Chinese scientists unveiled a quantum computer prototype named "Jiuzhang 3.0" with 255 detected photons on Wednesday, once again pushing the boundaries of photonics quantum computing technology.
Led by the renowned Chinese quantum physicist Pan Jianwei, the research team has successfully accomplished this quantum computing feat, achieving a speed that is 10 quadrillion times faster in solving Gaussian boson sampling (GBS) problems compared to the world's existing fastest supercomputers.
Gaussian boson sampling, a classically intractable problem, was employed in this study to provide a highly efficient way of demonstrating quantum computational speedup in solving some well-defined tasks.
The study was published online in the journal Physical Review Letters on Wednesday Beijing Time.
Quantum computing is a groundbreaking mode of computation, calculating by orchestrating quantum bits in adherence to the principles of quantum mechanics. Nobel Laureate Richard Feynman first put forward the concept of quantum computers in 1981.

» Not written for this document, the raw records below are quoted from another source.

DFT results

Q: What does r²SCAN give for FeAl2Mg2S6 in C2/m?
A: The volumetric mass density is 3.018 g cm⁻³, the ⟨dNN⟩ is 2.427 Å, the length of lattice vector a is 6.114 Å, the lattice parameter b is 10.69 Å, the c-axis length is 6.255 Å and the β (conventional cell) is 109.2 degrees.

Q: What does HSE06 give for Pt4FeMn3 in P4/mmm (remark: not the ground state; doubtful: the cell isn't fully relaxed)?
A: The net magnetization is 2.3 μB/atom.

Task: estimate the PBEsol result for W2TaZrC4 in C2/m.
Answer: atomic volume 11 A^3/atom

Task: estimate the r²SCAN result for MnAl2Pb in P63/mmc.
Answer: calculated VBM–CBM gap 0.0 eV

Task: estimate the PBEsol result for Zn3Pt3La2 in Amm2.
Answer: E_f -0.6 eV atom⁻¹

Task: estimate the PBEsol result for In2Sc2La2O in I4/mmm (remark: doubtful: the average over energy may be far from the value at the Fermi level itself, and can even change the other way).
Answer: average DOS within approximately ±0.2 eV of the Fermi level 0.673 states/eV per atom

Q: What does QSGW give for silicon tetrachloride (SiCl4) in I-43m (P = 2 GPa)?
A: The calculated minimum vertical band gap is 10.24 eV.

Q: What does r²SCAN+SOC give for Ba6MgAu in I4/mmm?
A: The E_f is -0.2 eV atom⁻¹.

Q: What does PET-OMAD-S+D3(BJ) (machine-learned potential) give for BiAs7S12 in Pm (biaxially strained by +0.8% in the (010) plane)?
A: The energy difference ΔE with respect to the unstrained lattice is 0.485 meV/atom and the mean in-plane normal stress in the tension-positive convention is 0.472 GPa.

Q: What does r²SCAN+rVV10 give for C3H3IO2 in Cmce (P = 1.5 GPa)?
A: The harmonic mean of the directional hole effective masses is 2.304 m_0.

Q: What does MS0 give for PdSc2Si2 in C2/m (-1.2% axial strain in the [001] direction) (remark: doubtful: the average over energy may be far from the value at the Fermi level itself, and can even change the other way)?
A: The average DOS within approximately ±0.2 eV of the Fermi level is 0.643 states/eV per atom.

Q: What does SG4 give for AlScRb2F4Cl4 in I4/mmm?
A: The E_f is -2.7 eV atom⁻¹.

Task: estimate the PET-OMat-S (machine-learned potential) result for RhAg2Cu2Al5 in Cm.
Answer: bulk modulus B0 102 GPa

Q: What does TM give for Au3Mn2 in I4/mmm (under biaxial strain of +3% in the (001) plane, other dimensions fixed)?
A: The average DOS within approximately ±0.2 eV of the Fermi level is 0.398 states/eV per atom, the DOS spin polarization near EF is -21.02 % and the maximum site-projected spin moment is 3.972 μB.

Task: estimate the SevenNet-0 (machine-learned potential) result for zircon-type lutetium orthovanadate in I41/amd (-1% axial strain in the [110] direction).
Answer: energy difference ΔE with respect to the unstrained lattice 0.317 meV/atom and axial stress under uniaxial loading (tensile positive) -0.770 GPa

Q: What does r²SCAN give for MnNb4 in I4/m (at the lattice parameters of V4Mn)?
A: The average DOS within approximately ±0.2 eV of the Fermi level is 0.598 states/eV per atom.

China's photonics quantum computer prototype, named "Jiuzhang," after the ancient Chinese mathematical masterpiece "Nine Chapters on the Mathematical Art," was built in December 2020, achieving quantum computational advantage with up to 76 detected photons.
"Jiuzhang" made China the second country in the world to achieve quantum computational advantage, also known as "quantum supremacy," indicating an overwhelming quantum computational acceleration that is currently not feasible for traditional computers.
Lu Chaoyang, a member of the research team and professor at the University of Science and Technology of China, said that a series of innovations, including a newly developed superconducting nanowire single-photon detection scheme with fiber loop-based configuration, increased the number of detected photons for "Jiuzhang 3.0" to 255, greatly improving the complexity of photonics quantum computing.
"By demultiplexing photons into time bins through delays, we've achieved capabilities of pseudo photon number resolving," Lu added.
According to the state-of-the-art exact classical simulation algorithm, "Jiuzhang 3.0" is a million times faster at solving GBS problems than its predecessor, "Jiuzhang 2.0." Moreover, the most complex samples of GBS that "Jiuzhang 3.0" can calculate in just one microsecond would take the world's fastest supercomputer, "Frontier," more than 20 billion years to complete.
Lu pointed out that, despite many upgrades and innovative achievements, "Jiuzhang 3.0" is still a long way from becoming a universal quantum computer.
"Universal quantum computers might require the manipulation of tens of millions of qubits and error correction capabilities. These are among the future challenges. The practical application of quantum computing is an ongoing relay race," Lu said.
In 2021, the team led by Pan developed the "Jiuzhang 2.0" with 113 detected photons and a 66-qubit programmable superconducting quantum computing system named "Zuchongzhi 2.1," making China the only country to achieve a quantum computational advantage in two mainstream technical routes -- one via photonics quantum computing technology and the other via superconducting quantum computing technology.
The global landscape for quantum computing is on an accelerated trajectory, where countries and tech behemoths, including IBM and Google, are engaged in a spirited race. Governments and related industries are also doubling down on research investments and policy support for quantum computing.
Highlighting the extraordinary parallel computing capability of quantum computers, Pan stated that quantum computing is poised, through specific algorithms, to offer enhanced computational power compared to traditional computers, especially in realms like cryptography, big data optimization, weather forecasting, material design and drug analysis.
The team noted that establishing quantum computational advantage requires great endeavor, with long-term competition between classical algorithms and quantum computing hardware.
They anticipate that this work will, on the one hand, stimulate more research on classical simulation algorithms, and on the other hand, through diligent efforts, gradually address various scientific and engineering challenges in quantum computing research. Ultimately, quantum computers will achieve computational power beyond the reach of classical computers, driving the advancement of science and technology.